2. Simon & GarfunkelBridge Over Troubled Water
I feel like I’ve chosen something that is kind of pornographic to me because when I grew up I learnt that Simon & Garfunkel, that’s music for girls, meaning like ‘girly girls’, and it’s for people who don’t even like music, just the stuff that’s for everybody, like The Carpenters and all that really famous old stuff. I listened to them sometimes by mistake and got very embarrassed. In my ‘guilty pleasure’ days, they were pretty high up on that list but I don’t really have guilty pleasures anymore, thank god. I thought a lot about this album and talked a lot about it with Lasse [Marhaug], my producer, when we made my new album. It was really important for us in that process.
I’m a bit disturbed because I just watched Bad Timing two days ago. Have you seen that film? Art Garfunkel stars in it and he’s [takes a deep breath]… it’s very disturbing. Now I’m not sure I can ever listen to this album again. I get very sweaty now because I keep thinking about this awful scene in Bad Timing. People who’ve seen the film will know.

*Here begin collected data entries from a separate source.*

{"compound": "Sr3Ta2O8", "space_group": "#166", "method": "DFT-PBEsol", "formation energy [eV per atom]": -3.02}
{"compound": "LiYS2", "space_group": "#141", "system": "neutral Y vacancy defect, simulation box of 32 atoms", "method": "DFT-r2SCAN", "remark": "doubtful: the moment doesn't fit the electron count, so bands are partly filled on this k-mesh", "total magnetic moment per cell [μ_B]": 2.644, "maximum atom-resolved spin moment [μ_B]": 0.532}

| compound | case | theory | remark | result |
|---|---|---|---|---|
| freestanding (001)-oriented ZrO₂ thin film 2 cation layers thick, cut from the ferroelectric orthorhombic Pca2_1 phase | polar c axis, 2 O replaced by 2 F apiece on each surface per 27 Å² cell, faces labeled by the as-cut polarization | LDA on r2SCAN+rVV10 geometries | not checked against measurements; the film left that phase as it relaxed, and what it became depends on the search; rough, as the bare film leaves this phase | energy change from the bare film (per O replaced by 2 F, taking up HF and giving off H2O, negative if favorable) -2.537 eV |
| freestanding (011)-oriented Hf₀.₅Zr₀.₅O₂ thin film 8 cation layers thick, cut from the ferroelectric orthorhombic Pca2_1 phase | polar axis c, Hf and Zr in alternate planes, with 1 × (O replaced by N on the positive face and H⁺ added on the negative face) per 37 Å² cell | PBEsol on r2SCAN+rVV10 geometries | not checked against measurements; rough, as the bare film leaves this phase | energy change from the bare film (per pair of charges put on the faces, taking up NH3 and giving off H2O, negative if favorable) 2.132 eV |
| a free-standing (001) film of 6 cation layers cut from polar orthorhombic (Pca21) HfO2 | polar axis c, with 1 × (O replaced by 2 Cl) on each face per 26 Å² cell, faces named by its polarization as cut | r2SCAN+rVV10 | not checked against measurements; the film left that phase as it relaxed, and what it became depends on the search; rough, as the bare film leaves this phase | energy change from the bare film (per O replaced by 2 Cl, taking up HCl and giving off H2O, negative if favorable) -0.917 eV |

First-principles data

r²SCAN+rVV10 gives CsRbBa$_{3}$IrTa$_{3}$O$_{13}$ (Cmcm) an energy of formation of -2.90 eV per atom.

Calculated properties

formula, case, functional, remark, oxygen-17 quadrupolar coupling C_Q [MHz], η (EFG)
a-InGaZnO₄ (cooling rate 270 K/ps), "O atom (bonded to 2 In and 2 Ga at 1.85 to 2.48 Å), defect-free, quenched sample 6", r²SCAN, such values missed their lab check; a learned potential made the glass, -2.02, 0.70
Calculations on ordered Cd₀.₅Zn₀.₅Se [P4̄m2, tetragonal] with Stillinger-Weber (force field) yield a cell volume per atom of 25 Å^3/atom. With DFT (PBE), we obtain for K₃P [P6₃/mmc, hexagonal] (+3.6% shear deformation between [11̄00] and [0001]) (remark: doubtful: the gap is so narrow that the bands may be inverted) an effective mass of electrons of 0.11 m0. With DFT (PBE), we obtain for Sr₂ZrRuO₆ [I4/m, tetragonal] a heat of formation of -2.6 eV per atom. Calculations on SnO₂ [P4₂/mnm, tetragonal] (lattice fixed to that of TiO₂) with HSE06 hybrid DFT yield a calculated lowest direct bandgap of 4.919 eV. Experimentally, unstrained SnO2 (tetragonal, P42/mnm) has a band gap of 3.6 eV. With DFT (PBEsol), we obtain for YGaAl2O6 [Pm] a mean first-shell distance at the Y site of 2.209 Å. With MACE-MPA-0 (machine-learned potential), we obtain for CaAu₅ [F4̄3m, cubic] a cell volume per atom of 20 Å^3/atom. Calculations on ScTaO₄ [C2/c, monoclinic] (10 GPa) with PET-OMAD-S (machine-learned potential) yield a ΔH relative to P4̄m2 of -43.72 meV atom⁻¹. Calculations on Pb₃C₂Ge [I4̄m2, tetragonal] with r2SCAN meta-GGA (remark: doubtful) yield a mean density of states in a window of roughly ±0.2 eV centred on EF of 0.229 states/eV per atom. Calculations on Mn₇Co₅O₁₆ [C2, monoclinic] with r2SCAN meta-GGA yield a maximum atom-resolved spin moment of 4.380 μ_B. Calculations on CsCeO₂ [P4/mmm, tetragonal] with MACE-MPA-0 (machine-learned potential) (remark: doubtful: it relaxed to a cell whose proportions differ from the given one's by over 8%) yield a G_VRH of 29.99 GPa, an E_VRH of 73.34 GPa, a Poisson's ratio (Voigt–Reuss–Hill average) of 0.223, a longitudinal wave velocity of the polycrystalline aggregate of 4.065 km s⁻¹, a polycrystalline transverse sound velocity of 2.428 km s⁻¹ and a Debye characteristic temperature from elastic data of 274.0 K. With r2SCAN meta-GGA, we obtain for ZrTi₂VSi₄ [Pmmm, orthorhombic] (3 GPa) a d_max from Si to its first coordination shell of 2.938 Å and a volume change of -2.153 %. Calculations on a two-dimensional (2D) nanosheet of Hf₃SeS₅ with DFT (PBEsol) yield a valence band maximum below the vacuum level of 6.1 eV. With r2SCAN+D3(BJ)-ATM, we obtain for β-Nb2N [P-31m] (-1.2% biaxial strain in the (0001) plane) a mean density of states in a window of roughly ±0.2 eV centred on EF of 0.357 states/eV per atom. With MS2, we obtain for SiO2 [Fd-3m] (at 3 GPa) an effective mass of electrons of 0.60 m0. Experimentally, SiO2 (amorphous) has an electron mass of 0.5 m_e (film, tunnelling effective mass, thermally grown thin oxide, Fowler-Nordheim tunnelling). Calculations on HfPtS₄ [P2/m, monoclinic] with PBE+D3(BJ) yield a cell volume per atom of 20 Å^3/atom. Calculations on SrCa₆Si [P4/mmm, tetragonal] with DFT (PBEsol) yield a cell volume per atom of 35 Å^3/atom.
reaction Ru(C6H6)(chd)(g) + 31/2 O2(g) → Ru(s) + 12 CO2(g) + 7 H2O(g), chd: 1,3-cyclohexadiene by ωB97M-V with measured sublimation enthalpies (remark: this method missed its lab check) → ΔH_298K for the reaction -68.07 eV
reaction Rh(acac)(CO)2(g) + 5 O2(g) → Rh(s) + 7 CO2(g) + 7/2 H2(g), acac: acetylacetonate by ωB97M(2) with measured sublimation enthalpies (remark: the same calculation in ωB97M-V missed its lab check) → ΔH_298K for the reaction -21.29 eV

Computed values

| crystal | space group | case | experiment | theory | result |
|---|---|---|---|---|---|
| Zr2Ni3Sn2(11-20) slab | #160 | t_film = 8.7 Å | - | HISS | D(E) averaged from about 0.2 eV below to about 0.2 eV above E_F 0.370 states/eV per atom |
| Bi(10-11) slab | #194 | t_film = 7.7 Å | Bi (R-3m): work function 4.17 eV (contact potential) | DFT (LDA) | vacuum work function 4.5 eV |
| La2RhZn3 | #25 | Cu incorporated on the Rh sublattice (Cu_{Rh}), 1/4 substitution | - | r2SCAN+rVV10 | D(E) averaged from about 0.4 eV below to about 0.4 eV above E_F 0.714 states/eV per atom |
| CaMnFeGe2(100) slab | #119 | t_film = 3.9 Å | - | r2SCAN+SOC | calculated band gap 0.0 eV |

Simulation summary

| compound | space group | case | method | result |
|---|---|---|---|---|
| Ba5SrTi4O14 | Amm2 | +1% uniaxial strain along [001] | DFT (r2SCAN) | maximum first-shell Sr–neighbour separation r_max 2.855 Å; mean lateral strain ε_lat -0.220 % |
| Sr2CuO3 | Immm | +3% biaxial strain in the (100) plane | DFT (r2SCAN) | maximum first-shell Sr–neighbour separation r_max 2.664 Å; strain component in the direction normal to (100) -1.675 % |
| SrO2 | Pnma | +1% biaxial strain in the (010) plane | DFT (PBEsol) | maximum first-shell Sr–neighbour separation r_max 2.541 Å; strain component in the direction normal to (010) -0.386 % |
| Ba2SrY3Ag3Sn3 | Imm2 | -2% biaxial strain in the (100) plane | DFT (r2SCAN) | maximum first-shell Sr–neighbour separation r_max 3.307 Å; strain component in the direction normal to (100) 1.960 % |
| SrCaIrGaO6 | Cm | +2% uniaxial strain along [001] | DFT (r2SCAN) | maximum first-shell Sr–neighbour separation r_max 2.576 Å; mean lateral strain ε_lat -0.659 % |
| SrMoO3 | Imma | +0.8% biaxial strain in the (001) plane | DFT (r2SCAN) | maximum first-shell Sr–neighbour separation r_max 2.830 Å; strain component in the direction normal to (001) -0.738 % |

First-principles data

BaAu2GaSi (P4/nmm), (100) surface, 9.1 Å film by r2SCAN -> average nearest-neighbor distance ⟨dNN⟩ 2.722 Å, slab thickness between the outermost nuclei 7.120 Å, shortest interatomic distance 2.462 Å
KLiCu2Cl4 (010) surface (I222, no. 23), 11.0 Å thick film by HSE06 -> ionization potential (IP) 6.72 eV
BaCrSeO6 (C2) by mBJ -> calculated widest gap in the density of states around EF 2.393 eV, calculated energy gap between occupied and unoccupied states 2.393 eV
Ru3Ir (10-10) surface (P6_3/mmc, no. 194), 9.3 Å thick film by r2SCAN+rVV10 -> calculated VBM–CBM gap 0.00 eV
Simulation summary

Crystal, System, Method, Remark, "Standard deviation over sites beside voids of the formation energy (charge 0, where H2 stays whole) [eV]"
molecule of H2 occupying an interstice of an amorphous InGaZnO4 network quenched at 3 kelvin per picosecond, "EF at the CBM, relative to H2 gas", HSE06 (relaxed in HSE06), a learned potential made the glass; not checked against measurements, 0.05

Ga₂AlSe₂S, atomically thin sheet; DFT (LDA); energy of mixing from Ga3Se2S and Al3Se2S as such sheets: -2.614 meV/atom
First-principles data

r2SCAN+U predicts that orthorhombic La3Mn2As2F7 in Imm2 has a density of 5.15 g/cm³ and an energy above competing phases of 9 meV/atom.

Simulation summary

MgGa3 [P63/mmc], neutral Mg vacancy, 24-atom cell, Mg-rich / SCAN (remark: doubtful: it includes the strain energy of another functional's geometry) / defect formation enthalpy ΔH_f: 0.50 eV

DFT results

anatase TiO2 in I41/amd / r2SCAN+D3(BJ)-ATM / average volume per atom 11.3 Å3/atom [experiment: volume = 12.01 Å³/atom (diffraction)]
RuPdAs in P4/nmm / PET-MAD-S 1.6 (machine-learned potential) / average volume per atom 15.8 Å3/atom
Ta5TiN6 in Imm2 / LAK / average volume per atom 11.5 Å3/atom
CrFeCoPb in F-43m / DFT-PBEsol / average volume per atom 13.4 Å3/atom
orthorhombic CsPbBr3 in Pnma, ε_[100] = +1.2%, uniaxial / PET-OMAD-S+D3(BJ) (machine-learned potential) / average volume per atom 34.4 Å3/atom [experiment: unstrained CsPbBr3 (Pnma): volume = 39.83 Å³/atom (diffraction)]
Pb2TiF8 in C2/m / DFT (LDA) / average volume per atom 14.8 Å3/atom
Sr2OsO6 in P-3 / DFT (LDA) / average volume per atom 12.0 Å3/atom
half-Heusler MgAuSn / DFT (LDA) / average volume per atom 21.4 Å3/atom [experiment: volume = 21.95 Å³/atom (diffraction)]
TiAuZn2 in F-43m / LAK / average volume per atom 16.1 Å3/atom
CaZn2P2 in P-3m1, (0001)-plane biaxial strain: +1.5% / PET-OMat-S (machine-learned potential) / average volume per atom 19.8 Å3/atom [experiment: unstrained CaZn2P2 (P-3m1): volume = 19.31 Å³/atom (diffraction)]
Al2C3 in C2/m / DFT-r2SCAN / average volume per atom 9.1 Å3/atom
Ti2TaAl3 in P2/m / MACE-MPA-0 (machine-learned potential) / average volume per atom 16.3 Å3/atom
rock-salt PbTe, ε_[111] = +1.2%, uniaxial / SevenNet-0 (machine-learned potential) / average volume per atom 35.5 Å3/atom [experiment: unstrained PbTe (Fm-3m): volume = 33.36 Å³/atom (120 K, diffraction)]
TiNbCu4 in Immm / DFT-HSE06 / average volume per atom 13.4 Å3/atom
Ni3Ge in P63/mmc, +1.2% uniaxial strain along [1-100] / r2SCAN+rVV10 / average volume per atom 11.0 Å3/atom
AlN in Fm-3m, at 20 gigapascals / AM05 / average volume per atom 7.8 Å3/atom [experiment: AlN (P63mc) at ambient pressure: volume = 10.43 Å³/atom (diffraction)]
Sn2PtSeS5 in Cm / r2SCAN+rVV10 / average volume per atom 22.7 Å3/atom
delafossite CuAlO2 in R-3m / DFT (LDA) / average volume per atom 9.6 Å3/atom [experiment: volume = 10.04 Å³/atom (diffraction)]
CsLaTe2 in R3m, +2.4% uniaxial strain along [11-20] / MACE-MPA-0+D3(BJ) (machine-learned potential) / average volume per atom 43.1 Å3/atom
PtS in P42/mmc, ε_[100] = -1%, uniaxial / WC / average volume per atom 18.3 Å3/atom [experiment: unstrained PtS (P42/mmc): volume = 18.36 Å³/atom (diffraction)]
TiMoNiAl in F-43m / DFT-PBEsol / average volume per atom 13.7 Å3/atom
Mo2Ru3Al2Rh in Amm2 / DFT-HSE06 / average volume per atom 14.0 Å3/atom
tetragonal Fe2B / SevenNet-l3i5 (machine-learned potential) / average volume per atom 9.0 Å3/atom [experiment: volume = 9.24 Å³/atom (diffraction)]
Ca3In3S3ICl2 in Cm / r2SCAN+rVV10 / average volume per atom 29.3 Å3/atom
Computed values

crystal & system & theory & remark & result \\
\hline
chlorine-terminated silicon (100) in the 2×1 reconstruction (one Cl at each end of every dimer) & one impact of a neutral 5 eV H atom, incident along the normal, on a line that passes 1.91 Å from Si 1.2 Å below the top and 0.14 Å from Si 2.5 Å below the top, slab at 0 K & r2SCAN molecular dynamics & not checked against measurements; one trajectory, not a mean & number of slab bonds that remain broken 0.00 \\
clean Cu(111) surface & one impact of a neutral 25 eV Ar atom, incident along the normal, aimed at a point 0.1 Å from the middle of the widest gap between the top atoms, on a line that passes 1.36 Å from Cu at the top and 1.47 Å from Cu at the top, slab at 0 K & r2SCAN molecular dynamics & not checked against measurements; one trajectory, not a mean & number of slab bonds that remain broken 0.00 \\
graphite(0001) & one impact of a neutral 14 eV Ar atom, incident at 60° from the normal, on a line that passes 1.79 Å from C at the top and 1.37 Å from C at the top, slab at 0 K & PBEsol molecular dynamics & not checked against measurements; one trajectory, not a mean & number of slab bonds that remain broken 0.00 \\
clean W(100) surface & one impact of a neutral 15 eV He atom, incident along the normal, on a line that passes 1.21 Å from W at the top and 1.58 Å from W at the top, slab at 0 K & r2SCAN molecular dynamics & not checked against measurements; one trajectory, not a mean & number of the slab's bonds left broken (between the atoms that remain, after relaxing) 0.00 \\
clean Pt(111) surface & one impact of a neutral 6.8 eV Xe atom, projectile launched 45° from the normal, aimed to miss one top-layer platinum atom by 1.37 Å and another by 0.74 Å, 0 K substrate & r2SCAN molecular dynamics & not checked against measurements; one trajectory, not a mean & number of slab bonds that remain broken 0.00 \\
pristine monoclinic HfO$_2$(-111) & one impact of a neutral 25 eV H atom, incident along the normal, on a line that passes 0.80 Å from O 1.2 Å below the top and 1.59 Å from Hf 1.2 Å below the top, slab at 0 K & r2SCAN molecular dynamics & not checked against measurements; the slab is thin for this impact; one trajectory, not a mean & number of slab bonds that remain broken 0.00 \\
single-layer MoS$_2$ nanosheet & one impact of a neutral 15 eV Ar atom, incident along the normal, aimed at a point 0.1 Å from the highest Mo atom, on a line that passes 1.77 Å from S at the top and 1.80 Å from S at the top, slab at 0 K & r2SCAN molecular dynamics & not checked against measurements; one trajectory, not a mean & number of slab bonds that remain broken 0.00 \\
Simulation summary

We ran PET-OMAD-S (machine-learned potential) on tetragonal TiTaNbCo9 [No. 99] and found that its volume is 11.3 Å³/atom.

We ran vdW-DF-cx on trigonal SbGaP2 [No. 156] and found that its density of states within about 0.2 eV of the Fermi level is 0.368 states/eV per atom.

We ran GGA-PBEsol on tetragonal Pb2HfTiO6 [No. 99] and found that its lattice constant a is 5.630 Å, its lattice constant c is 4.188 Å, its density is 9.215 g/cm³, its mean distance to the nearest neighbour is 2.045 Å, its shortest distance from Hf to its first shell of neighbours is 1.988 Å and its longest distance from Hf to its first shell of neighbours is 2.200 Å.

We ran r²SCAN on a two-dimensional crystal of In6Se5S (biaxially strained in plane by +1%) and found that its electron affinity is 4.39 eV.

When orthorhombic Hf3ZrTiN5 [No. 44] ((001)-plane biaxial strain: +0.75%) is calculated with GGA-PBE, the volume is 11.5 Å³/atom.

We ran r²SCAN on Mo2Ti3N5 [I4/mmm] and found that its density of states within about 0.2 eV of the Fermi level is 0.502 states/eV per atom.

We ran GGA-PBEsol on trigonal ordered W0.5Mo0.5N [No. 156] (biaxially strained by -1.5% in the (10-10) plane, cell otherwise fixed) and found that its mean distance to the nearest neighbour is 2.124 Å, its shortest distance from W to its first shell of neighbours is 2.104 Å and its longest distance from W to its first shell of neighbours is 2.202 Å.

When cubic PbMn3V4O12 [No. 204] is calculated with PW91, the density of states within about 0.4 eV of the Fermi level is 0.417 states/eV per atom, the spin polarisation near the Fermi level is 86.98 % and the largest spin moment on one atom is 3.838 μB.

We ran DFT-LDA on tetragonal hafnium silicate [No. 119] ((001)-plane biaxial strain: -1.5%) (remark: without LO-TO splitting) and found that its highest zone-center phonon frequency is 853 cm-1. In the lab, unstrained HfSiO4 (I41/amd) shows a highest zone-centre phonon of 1018 cm⁻¹ (Raman spectroscopy).

When monoclinic WPtS2Se2 [No. 12] (under 3 GPa) is calculated with rVV10, the density of states within about 0.2 eV of the Fermi level is 0.484 states/eV per atom.

We ran DFT-LDA on tetragonal ordered Ga0.5Al0.5P [No. 115] (under uniaxial strain of +1.5% in the [001] direction) and found that its volume is 20.2 Å³/atom.

We ran PBE+U on hexagonal CsK2Cr2F9 [No. 190] and found that its net magnetic moment is 0.00 μB/atom.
Q: What does HISS give for Br on O's site in monoclinic HfO2 (P21/c) (on the O site with 3 Hf neighbours at a mean 2.08 Å, net spin 0 μB at charge +5 and 1 μB at charge +4) (remark: it has rearranged away from the named sites; a lower electronic state was found; one charge is never the lowest (negative U); an unsure charge correction; the host also self-traps holes; such barriers missed their lab check, and real ones can be far lower)?
A: The classical activation energy for hole capture at charge +4, from the CC diagram is 0.34 eV and the Eb (Marcus), hole capture, q = +4 is 0.27 eV.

Simulation summary

ZrTeSe in P3m1 | r2SCAN+D4, for the best-conducting or the mean polarisation | photon energy at which transitions between bands give an ε2 of 1 for the best-conducting or the mean polarisation: 0.63 eV
AlPO$_{4}$ in Cc | r2SCAN+rVV10 | density: 2.24 g/cm³ | energy above competing phases: 23 meV/atom | cohesive energy: 5.98 eV/atom; vs measured: AlPO4 (trigonal, P3121): density 2.566 g/cm³ (293 K)
BaPbO$_{2}$ in C2/c | the Wannier-Mott model (on r2SCAN's masses and permittivity) | binding energy of the exciton by the Wannier-Mott model: 0.186 eV | radius of the exciton by the Wannier-Mott model: 7.4 Å
K$_{4}$S$_{3}$Cl$_{2}$ in Cmc2$_{1}$ | r2SCAN+rVV10 | density: 2.11 g/cm³ | energy above competing phases: 23 meV/atom
MgRhBi in F-43m | DFT-r2SCAN | formation energy: -0.3 eV/atom
Li$_{2}$MgIn$_{2}$ in P4/mbm | DFT-r2SCAN | width of the hyperbolic range of photon energy: 0.00 eV | chroma C*: 1 | lightness L*: 90 | redness a*: 0.00 | yellowness b*: 0.00 | least plasma energy over polarisations: 5.12 eV
PdPtZn$_{2}$ in P4/mmm | DFT-r2SCAN | volume: 14 Å³/atom
C$_{5}$H$_{4}$O$_{3}$N$_{4}$ in P1 | HSE06+D3 | theoretical least direct gap: 4.08 eV | density: 1.82 g/cm³ | energy above competing phases: 72 meV/atom
ScCuZnAl in F$\bar{4}$3m | DFT-PBEsol | phonon-limited resistivity at 300 K: 10 μΩ cm
In3I2Cl in Cmcm | r2SCAN+rVV10 | volume: 34 Å³/atom
CaSnTe$_{2}$ in P4/mmm | DFT-HSE06 | theoretical band gap: 0.5 eV
ZrIrSi in Pnma | DFT-r2SCAN | volume: 16 Å³/atom
ArCl$_{2}$ in Ibam | r2SCAN+D3 | density: 1.76 g/cm³ | energy above competing phases: 28 meV/atom
Li$_{5}$Al$_{3}$Si$_{2}$P$_{2}$ in P$\bar{4}$m2 | DFT-r2SCAN | mean electron effective mass: 0.30 m_e
Hg2SnF6 in I4/mmm | DFT-r2SCAN | volume: 15 Å³/atom
BaHfN$_{2}$ in P4/nmm | r2SCAN+rVV10 | holes' distance to the next band at their edge: 0.00 eV | electrons' least distance to the next band, among the states near their edge: 0.11 eV | holes' least distance to the next band, among the states near their edge: 0.00 eV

Mn₃Co₃Ni₂ [No. 71] by DFT (PBEsol) (remark: doubtful) → density of electronic states g(E) within roughly 0.2 eV on either side of the Fermi level 1.097 states/eV per atom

Computed values

We ran r2SCAN meta-GGA on orthorhombic perovskite InYO3 (+1.5% shear deformation between [001] and [010]) and found that its lowest ω_opt(Γ) (< 0 if imaginary) is 48.22 1/cm, its orientationally averaged electronic relative permittivity εr,∞ is 4.222 and its n∞ (orientational average) is 2.055.

When Fe6Ta3ZrHf2 in Cmmm, No. 65 is calculated with r2SCAN+rVV10, the average volume per atom is 14.9 Å³ per atom.

We ran r2SCAN meta-GGA on InCaSr2C in P4/mmm, No. 123 and found that its lowest ω_opt(Γ) (< 0 if imaginary) is 52.78 1/cm.

When Pb2SrTe3 in P-3m1, No. 164 is calculated with DFT (PBEsol) (remark: doubtful), the static relative permittivity is 44.7.

When B2NP in R3m is calculated with SevenNet-l3i5 (machine-learned potential), the bulk modulus K is 185 GPa.

When SnSi6C in Pm, No. 6 is calculated with HSE06 hybrid DFT, the ΔHf is 0.27 eV/atom.

We ran vdW-DF3-opt2 on AuCs2Br in Fm-3m, No. 225 and found that its direction-averaged hole mass mh (harmonic mean) is 1.442 m0, its Hill shear modulus is 10.01 GPa, its E_Hill is 24.72 GPa, its elastic stiffness constant C11 is 28.40 GPa and its elastic stiffness constant C12 is 9.11 GPa.

When In2AuPd in P4/mmm, No. 123 (5 GPa) is calculated with DFT (PBEsol), the lowest ω_opt(Γ) (< 0 if imaginary) is 68.50 1/cm.

We ran DFT (PBEsol) on CrCuSe2 in R3m, No. 160 (5 GPa) and found that its net magnetization is 0.75 μ_B/atom.

When SiSe2 in I-42d is calculated with r2SCAN meta-GGA, the average volume per atom is 26.4 Å³ per atom. As measured, SiSe2 (Ibam) has a volume of 28.28 Å³/atom (diffraction).

When ZrHfCTe in P-6m2, No. 187 is calculated with DFT-LDA, the ΔHf is -1.01 eV/atom.

We ran SevenNet-l3i5 (machine-learned potential) on PtTiO4 in I4_1md, No. 109 and found that its Hill shear modulus is 72.14 GPa, its E_Hill is 195.5 GPa, its elastic stiffness constant C11 is 403.3 GPa, its elastic stiffness constant C12 is 44.40 GPa, its elastic stiffness constant C13 is 190.1 GPa and its elastic stiffness constant C33 is 406.1 GPa.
| compound | space group | system | functional | remark | result |
|---|---|---|---|---|---|
| tetragonal barium tungstate | - | Sr replacing Ba, 1 out of 4 | DFT-LDA | doubtful: it includes the strain energy of another functional's geometry | substitutional energy -0.10 eV |
| La2Zn17 | R-3m | Ca substituting for La, 1 in 4 | DFT (PBEsol) | - | density of states N(E) averaged over approximately E_F ± 0.4 eV 0.281 states/eV per atom |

First-principles data

Within PBE+SOC, GaScSb<sub>2</sub>SeTe<sub>5</sub> in Pm, No. 6 (remark: doubtful: it includes the strain energy of another functional's geometry) is found to have a mixing enthalpy with respect to Pm GaSb<sub>3</sub>SeTe<sub>5</sub> and Pm GaSc<sub>3</sub>SeTe<sub>5</sub> of 6.448 meV per atom.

Calculated properties

Formula; System; Theory; Remark; Result
V_Zn + H near the interface of an amorphous Al₂O₃ film on amorphous InGaZn₄O₇; within non-crystalline InGaZn₄O₇, 2.4 Å from interface no. 1; HSE06; "one site in one model; a metastable level; this method missed its lab check"; trap energy ET − EV for the +1/0 transition, with respect to the a-InGaZn₄O₇ valence band 1.21 eV
oxygen vacancy with incorporated hydrogen near the interface between amorphous HfO₂ and the amorphous InGaZn₄O₇ beneath it; within non-crystalline InGaZn₄O₇, 1.8 Å from interface no. 1; HISS; "one site in one model; a metastable level in HSE06; the glass itself may hold the carrier; the passivant doesn't stay bonded at the defect; includes a wider rearrangement of the stack; the same calculation in HSE06 missed its lab check"; trap energy ET − EV for the +2/+1 transition, with respect to the a-InGaZn₄O₇ valence band 3.12 eV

Simulation summary

When LaSnTe (space group No. 129) is calculated with r²SCAN, the net magnetization is 0.00 μ_B/atom. When TaMn3Pt12 (space group P4/mmm) is calculated with r²SCAN (remark: the magnetic order is undecided), the net magnetization is 0.89 μ_B/atom. We ran r²SCAN on Sm₃AgN (space group No. 74) (remark: 4f moments left out) and found that its net magnetization is 0.00 μ_B/atom. We ran r²SCAN on delta-Y₂S₃ and found that its net magnetization is 0.00 μ_B/atom.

It’s such a weird album because you’ve heard it in so many awful settings. I can’t even say how many awful, awful versions of the title track I’ve heard. And still I love the original. But I HATE all the covers. One of my favourite songs of all time is on that record and it’s ‘The Only Living Boy In New York’ which I just find incredibly beautiful. I’m a huge Paul Simon fan as well. I think they’re much more experimental than they’re given credit for. I find it really amazing that they were so popular and they were still crazy. When you listen to that album or Bookends, which is even more experimental, I guess, the songs are so wildly different, the effects are quite extreme for a pop album. The way they recorded stuff was quite innovative and the way they produced their stuff. I just love that you can be so experimental with music that has such strong melodies. When I was studying, I studied film and philosophy and creative writing, very academic creative studies, but in my spare time I was starting to make music and a lot of the time I found myself making Simon & Garfunkel with complex philosophy lyrics. I was very embarrassed about this for years and I didn’t understand why. To me, it’s as natural a place for complex ideas: simple, beautiful folk melodies. It’s a shame that voices that are soft or high are seen as lighter, intellectually, or not necessarily intellectually but less visceral, less deep than more rocky stuff. My listening doesn’t really have any boundaries between pop music and other types of music that’s far away from pop music. I’m just incredibly interested in this album and I think it will continue to interest me for many years.